Graham Greene, a 20th century author who worked in a variety of literary genres, made a distinction in classifying his work as either a “serious” work or an “entertainment.” Greene did write about serious issues in some of his novels—most notably the meaning and sustaining of faith in a world that oftentimes wracks us with existential doubt. But he also wrote stories that were meant to amuse us, to reduce the amount of ratiocination required while perusing the words on the page. I’ve always thought that this distinction between the two types of work is a good one.
Although Johnny deals with some aspects of Super Bowl XXXVII in the post below, I’d like to make a few different observations about what is evidently a testosterone-fueled event that has taken on mega-Dionysian proportions during the past few years. It is interesting to look back at Hunter Thompson’s writings on his holding forth on the scriptures while on the balcony of a Hyatt with what was perceived a large leech crawling up the back of his spine on a Super Bowl Sunday morning. The absurdity of the actual event in and of itself today is in many ways far in excess of what was then chronicled by Thompson as something that was bizarre.
Although there are undoubtedly women who watch the Super Bowl—some out of genuine interest in sport; some simply because it is the thing to do one day in January because there is a related party—at the risk of being offensive to the women who read this site, I’ve got to say that the whole thing is essentially a celebration of what it is to be a Guy. There are Big Guys—no, MASSIVE GUYS—who are out of the field of “battle” bashing into each other with orchestrated abandon; there are beer commercials that write the subtext of: “This is what guys do: have fun, drink beer, and get down with gorgeous women.” Of course, many of the men who are watching this are completely out of shape and see women of that ilk only in their Playboy-induced wet dreams. But, hey, it is a big day for men. There should be little curiosity about the fact that ABC followed the Super Bowl with Jennifer Garner wearing lingerie in “Alias” and the debut of the new show with “The Man Show” co-host, Jimmy Kimmel.
Although Johnny takes issue with Shania’s ostensible lip-syncing, according to a recent piece on Slate, she actually sang, though the music behind her and the backup vocals were canned. But more to the point of Shania’s performance was that it was pure “entertainment” in the Greeneian-sense. “Man, I Feel Like a Woman,” indeed: her sparkling bra was all that really mattered as she flounced around the stage (just as Beyoncé’s sexual energy field made Carlos irrelevant). When the camera turned from Shania high on a cherry picker to a spotlighted Gwen Stefani, she was doing push-ups, which is arguably her acknowledgement that compared with Shania, she needs to do some work to build up her pecs to achieve those proportions: Stefani’s red bra under her glittery bra was, in effect, a comparative training bra.

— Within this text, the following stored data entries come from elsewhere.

- the gas-phase dissociative electron attachment e⁻ + TiCl2(NH2) → TiCl(NH2)⁻ + Cl: CCSD(T)//ωB97X-D3(BJ) (remark: not checked against measurements; spin-contaminated) 0 K thermochemical limit for the reaction 4.02 eV
- isolated neutral Pd–Sn atom pair, spin treatment: unrestricted, state: lowest found: scalar-relativistic LDA (remark: unlike r2SCAN's) net number of unpaired electrons at 0.45 Å 0.00, net number of unpaired electrons at 0.6 Å 2, net number of unpaired electrons at 1.5 Å 0.00
- a shorted capacitor of wurtzite Al0.67Sc0.33N (0001) between Mo(110) electrodes, 8 cation planes thick, ordered alloy with zigzag chains of the rarer cation, bcc Mo strained to fit the film, abrupt single-domain model, with 2/3 N added for each outermost cation at its top interface, polarized away from the top interface, at the interface that the polarization points toward: r2SCAN+rVV10 (remark: not checked against measurements; an electrode reconstructed) out-of-plane separation Δz between the film's outermost cations and the electrode's terminating plane 2.60 angstrom, buckling Δz of the first electrode plane 0.40 angstrom, σ$_{Bader}$ (electrode half next to the interface) -3.12 e/nm², average atoms-in-molecules (AIM) charge q(N) of the film's outermost nitrogen -2.21 e, maximum vertical offset Δz of the film's N from its outermost cations (positive toward the electrode) -0.36 angstrom
- near-interface V_N, Si$_{3}$N$_{4}$ on the polar faces of GaN, 1.4 Å into the amorphous Si3N4 from interface 2, the N face, (000-1), of GaN against Si3N4, total charge +1, reaction: the N vacancy + H2 → 2 H on its cations: HSE06 + transition-state theory with a kT/h prefactor (remark: one path at one site in one model; the bonds that change differ from those named; not checked against measurements) log10 of the ZPE-corrected reverse rate constant in s⁻¹ at 125 °C -0.8, log10 of the ZPE-corrected reverse rate constant in s⁻¹ at 400 °C 5.1
- splitting of chemisorbed HCl into chlorine and hydrogen adatoms on Mo(110) pre-covered by chlorine at 5.3 atoms/nm², surface cell area 1.12 nm²: r2SCAN+rVV10//rev-vdW-DF2 (remark: the same calculation in rev-vdW-DF2 missed its lab check on clean surfaces' barriers; any barrier to entering the layer is left out; the saddle is mainly another motion than the bond's breaking) E$_{TS}$ relative to the gas-phase reactant -0.16 eV
- thermal ALD of RhSi on Si-terminated MnP-type RhSi(011) (axes b < a < c) from [RhCl(PF3)2]2, then SiH3CH3, doses: 10 Pa for 2 s then 100 Pa for 10 s, with 5 s purges: a mean-field microkinetic model on r2SCAN+rVV10//rev-vdW-DF2 (worse than guessing on published processes) (remark: this model missed its lab check; growth from the precursor alone may be false; some by-products' volatility is assumed; saturation is unsure, as dense layers rebuild the surface; no growth of RhSi, with solid C favoured; that may be false, as this functional puts deposition too far uphill; not yet steady) net areal density of Rh atoms added per cycle at 200 °C 0.00 atoms/nm², net areal density of Si atoms added per cycle at 200 °C 0.0054 atoms/nm²
- Pca2₁ Hf$_{0.5}$Zr$_{0.5}$O$_{2}$ with Sc on 6.25% and W on 3.12% of the cation sites, at zero stress, single quasirandom Zr$_{15}$Hf$_{14}$Sc$_{2}$WO$_{64}$ supercell without domain walls, tensor axes: 1 long axis, 3 along P (P = 0 in fluorite): HSE06 (remark: not checked against measurements) piezoelectric coefficient d$_{33}$ -1.8 pm/V, piezoelectric coefficient d$_{31}$ -6.1 pm/V, piezoelectric coefficient d$_{32}$ -1.9 pm/V, piezoelectric coefficient d$_{15}$ -4.9 pm/V, piezoelectric coefficient d$_{24}$ 6.0 pm/V, thin-film piezoelectric coefficient d33,f along c, substrate-clamped -3.77 pm/V
- F/NH-terminated a-Si$_{3}$N$_{4}$ (4.3 F/nm², 4.3 NH/nm²), etch step (*N)SiF3 + FNO(g) → *N(NO) + SiF4(g) (FNO breaking the last Si-N back bond; once the site has reacted with 2 HF), surface Si with pre-reaction bonds to F of 1.57, 1.58 and 1.58 Å and to N of 1.67 Å, of which the 1.67 Å one breaks, lateral cell area 1.16 nm²: r2SCAN+rVV10 (remark: its edge-sharing tetrahedra may be unusually reactive; one patch of a glass that a learned potential made; one site of one small amorphous model; the surface is metastable, as it has a lower form) ΔZPE of reaction (isolated reactants to isolated products) 0.03 eV
- dissociative electron attachment to gas-phase AsCl$_{3}$ yielding AsCl$_{2}$⁻ + Cl: B2GP-PLYP-D3(BJ)//ωB97X-D3(BJ) (remark: not checked against measurements; a ground state's spin is unsure) 0 K thermochemical limit for the reaction 1.40 eV
- Ti(N(CH3)2)4 adsorbed on Si-terminated C54-TiSi2(111) precovered with 8.8 Si per nm², surface cell area 1.82 nm²: rev-vdW-DF2 (remark: the search may have missed a lower arrangement of the layer) shortest Ti–Si bond length between adsorbate and surface 2.82 angstrom, shortest N–Si bond length between adsorbate and surface 1.89 angstrom, d$_{max}$(Ti-N) within the adsorbate 2.21 angstrom, d$_{max}$(C-N) within the adsorbate 1.49 angstrom
- hydroxyl-covered monoclinic HfO$_{2}$(-111) with OH densities of 2.3 nm⁻² (terminal) and 2.3 nm⁻² (bridging), surface O atom (bonded to 3 Hf, and to Zr of the adsorbate; 1.3 Å below the adsorbate-free surface's top heavy atom) beside reacted Zr(NMe2)4 (split into C6H18N3Zr (on Hf and O) and C2H7N (with H from the slab, with no bond to the surface)), adsorption density 0.76 nm⁻²: r2SCAN+rVV10 (remark: other products may be lower) O-Hf bond length (min) 2.20 angstrom, distance from O to its farthest bonded Hf neighbor 2.27 angstrom, surface–adsorbate O–Zr bond length 2.23 angstrom
- self-trapped holes (a peroxide at charge +2) in amorphous In-Ga-Zn oxide (In:Ga:Zn = 2:1:1), on atoms within a few Å of an O site at the top of the valence band, originally bonded to Zn at 1.92 Å, In at 2.06 Å, In at 2.13 Å: HSE06 (remark: a learned potential made the glass; not checked against measurements, and a related check on crystals missed; one site in one model) (2+/0) level's depth below the conduction band minimum 1.43 eV, (2+/0) level relative to the valence band maximum 0.87 eV
- H loss from SiH$_{3}$CH$_{3}$* to give SiH$_{2}$CH$_{3}$* and H* on the Si-terminated (210) facet of TiSi (axis convention b < c < a): optB88-vdW//rev-vdW-DF2 (remark: the same calculation in rev-vdW-DF2 missed its lab check) reaction barrier measured from the adsorbed reactant 0.28 eV, E$_{TS}$ relative to the gas-phase reactant -0.81 eV
- W(NtBu)2(NMe2)2 adsorbed on bare W(110), adsorbed as the whole molecule, 0.67 per square nanometre: rev-vdW-DF2 (remark: the same calculation in r2SCAN+rVV10 missed its lab check; partly dissociated, with a bond stretched by over 18%; at best metastable, as a reacted form is lower in r2SCAN+rVV10) adsorption energy, defined as E(adsorbate/surface) − E(surface) − E(free adsorbate) -4.46 eV
- gaseous SiMe(SiH3), name: methyl(silyl)silicon: binary-encounter-Bethe (BEB) theory on Hartree-Fock orbitals with an ωB97M-V threshold (remark: not checked against measurements) σ$_{ion}$ (total, electron impact, 70 eV) 11.4 Å², σ$_{ion}$ (total, electron impact, 100 eV) 10.5 Å², σ$_{ion}$ (total, electron impact, 200 eV) 7.73 Å², σ$_{ion}$ (total, electron impact, 500 eV) 4.28 Å², σ$_{ion}$ (total, electron impact, 1000 eV) 2.53 Å²
- gaseous AlCl, name: aluminium monochloride: ωB97M-V//ωB97X-D3(BJ) Al 3s component of the MO emptied upon vertical ionization 62 %, Cl 3p component of the MO emptied upon vertical ionization 23 %, Al 3p component of the MO emptied upon vertical ionization 12 %, hole-orbital RMS radius (vertical ionisation) 1.8 angstrom
- HF + Si(OH)$_{2}$(GeH$_{3}$)$_{2}$ → SiF(OH)$_{2}$(GeH$_{3}$) + GeH$_{4}$ (in water), pure water as a continuum only, non-dissociated solutes at 1 mol/L: r2SCAN-D4/SMD//B3LYP-D4 (remark: checked against only a few measurements; the continuum hydrates HF too weakly) ΔG$_{rxn}$ at 25 °C -145.7 kJ mol⁻¹
- BH3 adsorbed on bare NiSi(010), in the setting Pnma, whose b is the shortest axis, coverage 0.89 per nm², intact: r2SCAN+rVV10 (remark: not checked against measurements; the thin slab distorts; the surface is metastable, as it has a lower form) adsorption energy relative to ½ B$_{2}$H$_{6}$ -0.97 eV
- SiF$_{3}$CH$_{3}$* on Si-terminated Mo$_{3}$Si(110): detailed balance with unit sticking on r2SCAN+rVV10//rev-vdW-DF2 (remark: the same calculation in rev-vdW-DF2 missed its lab check on binding energies) log10(k$_{des}$/s⁻¹) at 200 °C 12.0, log10(k$_{des}$/s⁻¹) at 300 °C 12.5, log10(k$_{des}$/s⁻¹) at 400 °C 12.8
- N/Al(110) with 17.8 N atoms nm⁻² adsorbed on the originally clean surface, reaction N(g) → N(surface), 0.90 nm² surface cell: RPBE//r2SCAN+rVV10 (remark: r2SCAN+rVV10 missed its lab check; a rebuilt layer, which a real surface needn't reach) mean energy of reaction for building up this coverage from zero -6.73 eV
- reaction Al(MeCp)Cl* → AlCl* + (MeCp)* on Al/Sc-terminated Al3Sc(111): RPBE//rev-vdW-DF2 (remark: the saddle is mainly another motion than the bond's breaking) reaction barrier measured from the adsorbed reactant 0.30 eV
- TiN(111), with a full layer of O in the places of the next N, and H on one O in three, tricarbonyl(cycloheptatriene)molybdenum adsorbed, 0.93 nm² cell: transition-state theory on rev-vdW-DF2//r2SCAN+rVV10 (remark: not checked against measurements) activation energy for molecular desorption from the Arrhenius equation at 250 °C 0.72 eV, base-10 logarithm of the rate constant for desorption of the intact molecule in s⁻¹ at 150 °C 9.7, base-10 logarithm of the rate constant for desorption of the intact molecule in s⁻¹ at 250 °C 11.4, base-10 logarithm of the rate constant for desorption of the intact molecule in s⁻¹ at 350 °C 12.5
- ZnO (P63mc) with Mo on 2.78% of the Zn sites (1.2×10²¹ cm⁻³), periodic array of neutral dopants, at the undoped r2SCAN lattice, site symmetry 3m, no spin-orbit coupling: LAK on r2SCAN geometries (remark: not checked against measurements) mean energy of the third-lowest minority-spin Mo d level in the conduction band (above the valence band edge) 4.14 eV, bottom of the third-lowest minority-spin Mo d level in the conduction band (above the valence band edge) 3.92 eV, top of the third-lowest minority-spin Mo d level in the conduction band (above the valence band edge) 4.49 eV, filling of the third-lowest minority-spin Mo d level in the conduction band 0.0 %, share on Mo of the third-lowest minority-spin Mo d level in the conduction band 57 %
- single hydrogen atom at an oxygen vacancy site in a-InGaZnO$_{4}$: r2SCAN (remark: a learned potential made the glass; not checked against measurements; leaves out levels buried in the valence band; some of its traps are shallow in r2SCAN, and may ionise in a larger cell) site-to-site standard deviation of the filled Kohn-Sham defect level, q = -1 0.32 eV
- the reaction AlH(acac)* → Al(acac)* + H* on Al-terminated RuAl(100), acac: acetylacetonate: rev-vdW-DF2 (remark: this method missed its lab check) reaction barrier measured from the adsorbed reactant 1.20 eV
- hydroxyl-covered α-Al$_{2}$O$_{3}$(0001) surface bearing 15.3 bridging OH groups nm⁻², reaction O-H* + MoCl5 → O-MoCl4* + HCl (first ligand exchange), 1.37 nm² surface cell: transition-state theory on r2SCAN+rVV10 (remark: this method missed its lab check on barriers) log₁₀ of the first-order rate constant for crossing the barrier from an intermediate, in s⁻¹, at 100 °C 6.8, log₁₀ of the first-order rate constant for crossing the barrier from an intermediate, in s⁻¹, at 200 °C 8.2, log₁₀ of the first-order rate constant for crossing the barrier from an intermediate, in s⁻¹, at 300 °C 9.2, log₁₀ of the first-order rate constant for crossing the barrier from an intermediate, in s⁻¹, at 400 °C 9.9
- bare InN(10-10) surface, reaction NH3(g) → NH2* + H* (dissociative adsorption; NH2 goes to the In atom and H to the N atom) at two bonded surface atoms (bare In and bare N), 1.61 nm² surface cell: transition-state theory on HSE06-D3(BJ)//r2SCAN+rVV10 (remark: r2SCAN+rVV10 missed its lab check on barriers) log10 k (s⁻¹) for barrier crossing from the adsorbed state, 400 °C 8.3, log10 k (s⁻¹) for barrier crossing from the adsorbed state, 550 °C 9.2, log10 k (s⁻¹) for barrier crossing from the adsorbed state, 700 °C 9.9
- the gas-phase dissociative ionization e⁻ + MoF4Cl → MoF4 + Cl⁺ + 2 e⁻: ωB97M-V//ωB97X-D3(BJ) (remark: not checked against measurements) 0 K thermochemical limit for the reaction 15.55 eV
- amorphous Ga-Zn oxide (Ga:Zn = 2:1), H atom (neighbours Ga at 1.58 Å (which has 3 O), Zn at 1.92 Å (3 O); nearest O at 2.53 and 2.62 Å) at an O vacancy holding one H (charge 0; as H on metal; the missing O was bonded to 2 Ga and 1 Zn; nearest metals Ga at 1.9 Å, Ga at 2.0 Å, Zn at 2.1 Å, Ga at 2.6 Å and Zn at 3.1 Å): r2SCAN (remark: a learned potential made the glass; this form is never the stable one in HSE06) s-orbital spin population in the atom's PAW sphere 0.002 electrons
- the aqueous equilibrium [Ni(H2O)6]²⁺ + Cl⁻ ⇌ [NiCl(H2O)5]⁺ + H2O: r2SCAN-D4/SMD//B3LYP-D4 with no outer waters (remark: the same calculation in ωB97M-V/SMD missed its lab check; the method's mean absolute error on like measurements is 8.8 log units) common logarithm of the equilibrium binding constant at 25 °C 9.6
- Mo native oxide, modeled as a-MoO$_{3}$ with 4.1 OH/nm², tetrakis(dimethylamido)hafnium adsorbed on a full inhibitor layer of (dimethylamino)trimethylsilane (bound by SiMe3(NMe2) + H* → SiC3H9* + C2H7N; 2.7 per nm²), less one molecule per cell,, 1.46 nm² supercell: transition-state theory on optB88-vdW//r2SCAN+rVV10 (remark: not checked against measurements; its electronic state is in doubt; one patch of a glass that a learned potential made; with estimated vibrations) activation energy for molecular desorption from the Arrhenius equation at 250 °C 1.59 eV, base-10 logarithm of the rate constant for desorption of the intact molecule in s⁻¹ at 150 °C 0.9, base-10 logarithm of the rate constant for desorption of the intact molecule in s⁻¹ at 250 °C 4.6, base-10 logarithm of the rate constant for desorption of the intact molecule in s⁻¹ at 350 °C 7.0
- isolated neutral Ne–Lu atom pair, lowest electronic state found, interaction energy divided by the bare nuclear Coulomb repulsion: scalar-relativistic r2SCAN (remark: not checked against measurements) screening function at an interatomic distance of 0.6 Å 0.0330, screening function at an interatomic distance of 0.7 Å 0.0217, screening function at an interatomic distance of 0.8 Å 0.0146, screening function at an interatomic distance of 0.9 Å 0.0102, screening function at an interatomic distance of 1 Å 0.00731, screening function at an interatomic distance of 1.1 Å 0.00526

Computed values

r2SCAN meta-GGA gives Hf1 Pd1 Sb1 (P-62m, #189) (biaxially strained by +1% in the (0001) plane, cell otherwise fixed) a mean distance to the nearest neighbour of 2.740 Å, a shortest distance from Sb to its first shell of neighbours of 2.640 Å and a longest distance from Sb to its first shell of neighbours of 2.973 Å.
r2SCAN+D3(BJ) predicts that Hg3Bi2S2Cl8 (C2/m) (+1.6% biaxial strain in the (100) plane, other dimensions held) has a mean distance to the nearest neighbour of 2.594 Å, a shortest distance from Hg to its first shell of neighbours of 2.403 Å and a longest distance from Hg to its first shell of neighbours of 2.422 Å.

DFT results

crystal, symmetry, system, theory, remark, result, experiment
Pb₆Se₅(010), "C2/m, #12", film 6.3 angstroms in thickness, HSE, -, calculated energy gap 0.26 eV, -
Ga₂NAs(112̄0), "R3m, #160", film 5.4 angstroms in thickness, GGA-PBEsol, -, surface energy σ 0.53 J/m², -
WRh₃, "P6₃/mmc, #194", "tungsten-site sodium, substituted fraction x = 1/6", PET-OMat-S (machine-learned potential), -, ΔE_sub 2.12 eV, -
CsKPt₂O₄(010), "Amm2, #38", film 12.7 angstroms in thickness, r²SCAN, -, surface energy σ 0.16 J/m², -
Mg2SiO4, Cmc21, "Y substituting for Mg (4-fold site), 1 in 12", GGA-PBEsol, -, ΔE_sub 1.36 eV, -
sigma-nickel(II) pyrophosphate(010), -, film 14.7 angstroms in thickness, HSE, not the ground state, surface energy σ 0.57 J/m², -
Hg2Zn6S5Se3, P3m1, "Te substituting for S (site 4 of 5), 1 in 15", GGA-PBEsol, -, ΔE_sub 0.93 eV, -
rutile-type calcium chloride(101), -, film 3.5 angstroms in thickness, HSEsol, -, VBM depth below vacuum 7.57 eV, -
Ba₂CdB₂O₆(100), "C2/m, #12", film 8.5 angstroms in thickness, HSE03, -, calculated energy gap 3.83 eV, -
Ti₃Ta₃GeSi₂, "P6̄2m, #189", -, vdW-DF2, -, E_form -0.35 eV per atom, -
CrMn₂Al, "P4/mmm, #123", -, r²SCAN, doubtful, average DOS within approximately ±0.4 eV of the Fermi level 0.650 states/eV per atom; spin polarization P close to the Fermi level -32.10 %; maximum local spin moment 3.729 Bohr magnetons, -
Y₆Co₃Pd₂AuC₃, "C2/m, #12", -, GGA-PBEsol, -, cell volume per atom 17.3 Å^3/atom, -
antiperovskite Co₃PdN, -, "palladium-site copper, substituted fraction x = 1/8", r²SCAN, -, ΔE_sub 0.32 eV, -
gallium phosphide (GaP), -, -, MS1, -, calculated width of the largest electronic gap close to EF 2.001 eV; calculated electronic gap between occupied and empty levels 2.001 eV, "band gap = 2.26 eV (cubic, 300 K)"
PdCuZnAl, -, "(110) film, about 11 Å thick", r²SCAN, -, average DOS within approximately ±0.2 eV of the Fermi level 0.306 states/eV per atom, -
LiFeSi₂O₆, "C2/c, #15", -, HSE, not the ground state, E_form -2.54 eV per atom, -
Fe₂Ni₁₂AlGa, "I4/mmm, #139", -, DFT-LDA, doubtful: it includes the strain energy of another functional's geometry, E_form -0.22 eV per atom, -
La₃CBi, "Pm3̄m, #221", -, SOGGA, -, average DOS within approximately ±0.4 eV of the Fermi level 0.725 states/eV per atom; shear modulus (VRH average) 41.17 GPa; polycrystalline Young's modulus (Hill) 102.5 GPa; C11 137.8 GPa; C12 31.59 GPa; C44 34.70 GPa, -
RbSnSe₂S, "P1̄, #2", -, RS-DDH, -, calculated width of the largest electronic gap close to EF 2.502 eV; calculated electronic gap between occupied and empty levels 2.502 eV, -
AgAsS(001), "Pnma, #62", film 5.9 angstroms in thickness, r²SCAN, -, surface energy σ 0.73 J/m², -
MgHf₅Ir₆, "Immm, #71", -, r²SCAN, -, E_form -0.94 eV per atom, -
YScIr(001), "Pnma, #62", film 4.3 angstroms in thickness, HSEsol, -, average DOS within approximately ±0.2 eV of the Fermi level 0.574 states/eV per atom, -
BaLaZn₂Si₂(112̄0), "P3̄m1, #164", film 8.5 angstroms in thickness, r²SCAN+SOC, -, average DOS within approximately ±0.2 eV of the Fermi level 0.459 states/eV per atom, -
InAlI4, P21/m, "neutral In interstitial, 24-atom cell", r²SCAN+rVV10, -, max. displacement of host atoms 0.830 angstrom, -
famatinite (Cu₃SbS₄), -, "antimony-site ruthenium, substituted fraction x = 1/4", GGA-PBEsol, -, ΔE_sub 0.09 eV, -
Ta₃Cr, "P4/mmm, #123", "neutral tantalum-on-chromium antisite defect, supercell size: 32 atoms, chemical potential limit: Cr-rich", r²SCAN, -, defect formation energy 0.09 eV, -
Mo₂V₂S₇Se, "P3m1, #156", "neutral sulfur monovacancy (site 6 of 7), periodic cell with 36 atoms", r²SCAN+rVV10, -, average DOS within approximately ±0.4 eV of the Fermi level 0.194 states/eV per atom; spin polarization P close to the Fermi level -46.61 %; net spin magnetic moment per cell 5.761 Bohr magnetons; maximum local spin moment 0.949 Bohr magnetons, -
post-perovskite magnesium metagermanate, -, "germanium-site lead, substituted fraction x = 1/6", r²SCAN+rVV10, -, ΔE_sub 3.73 eV, -
1T-hafnium diselenide, "P3̄m1, #164", "two-dimensional (2D) nanosheet, 4 ML", r²SCAN, -, VBM depth below vacuum 5.87 eV, -
V₂CdBr₆, -, "vanadium-site hafnium in a sheet, substituted fraction x = 1/10", vdW-DF-cx, doubtful: it includes the strain energy of another functional's geometry, ΔE_sub 0.07 eV, -
Rb₂Na₃Br₅(010), "C2/m, #12", film 4.5 angstroms in thickness, HSE, -, calculated energy gap 5.21 eV, -
cadmium selenate (CdSeO₄), "Pmn2₁, #31", "(100) slab, film 9.9 angstroms in thickness", GGA-PBEsol, -, VBM depth below vacuum 7.94 eV, -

Of course, Gwen strutted her stuff in a way that was meant to eroticize what she has working. (And although this would be an opportune time to take a crack or eight at Sting, who joined No Doubt for “Message In a Bottle,” I’ll not take the diversion, enjoyable though it would be.)
In the case of the half-time show, the distinction that needs to be made is that this is all about entertainment, pure and simple. It’s about entertainers, not about artists. It may seem that I am being too blatant in the examination of physiology here, but there should be little in the way of illusion—or delusion—vis-à-vis the point of the undertaking. Hell, so far as most of the Super Bowl fan base would be concerned, there could be a halftime show that would be nothing more than Pamela Anderson or Angelina Jolie just standing there in a relative state of undress.
Beyond the Super Bowl, however, there is a question that isn’t often considered, which is simply this: What is the extent to which the success or failure of a musical performer predicated on their attractiveness/sexuality quotient? How much does talent really matter? Would we be as forgiving of a fat-peg-legged female crooner as we are of Stefani (or fill in your own name)? With the notable exception Meat Loaf (who has obviously joined Jared in eating Subway), what obsese men make it in music?
How much of what we consider to be “serious” music is nothing more than “entertainment,” (im)pure and simple?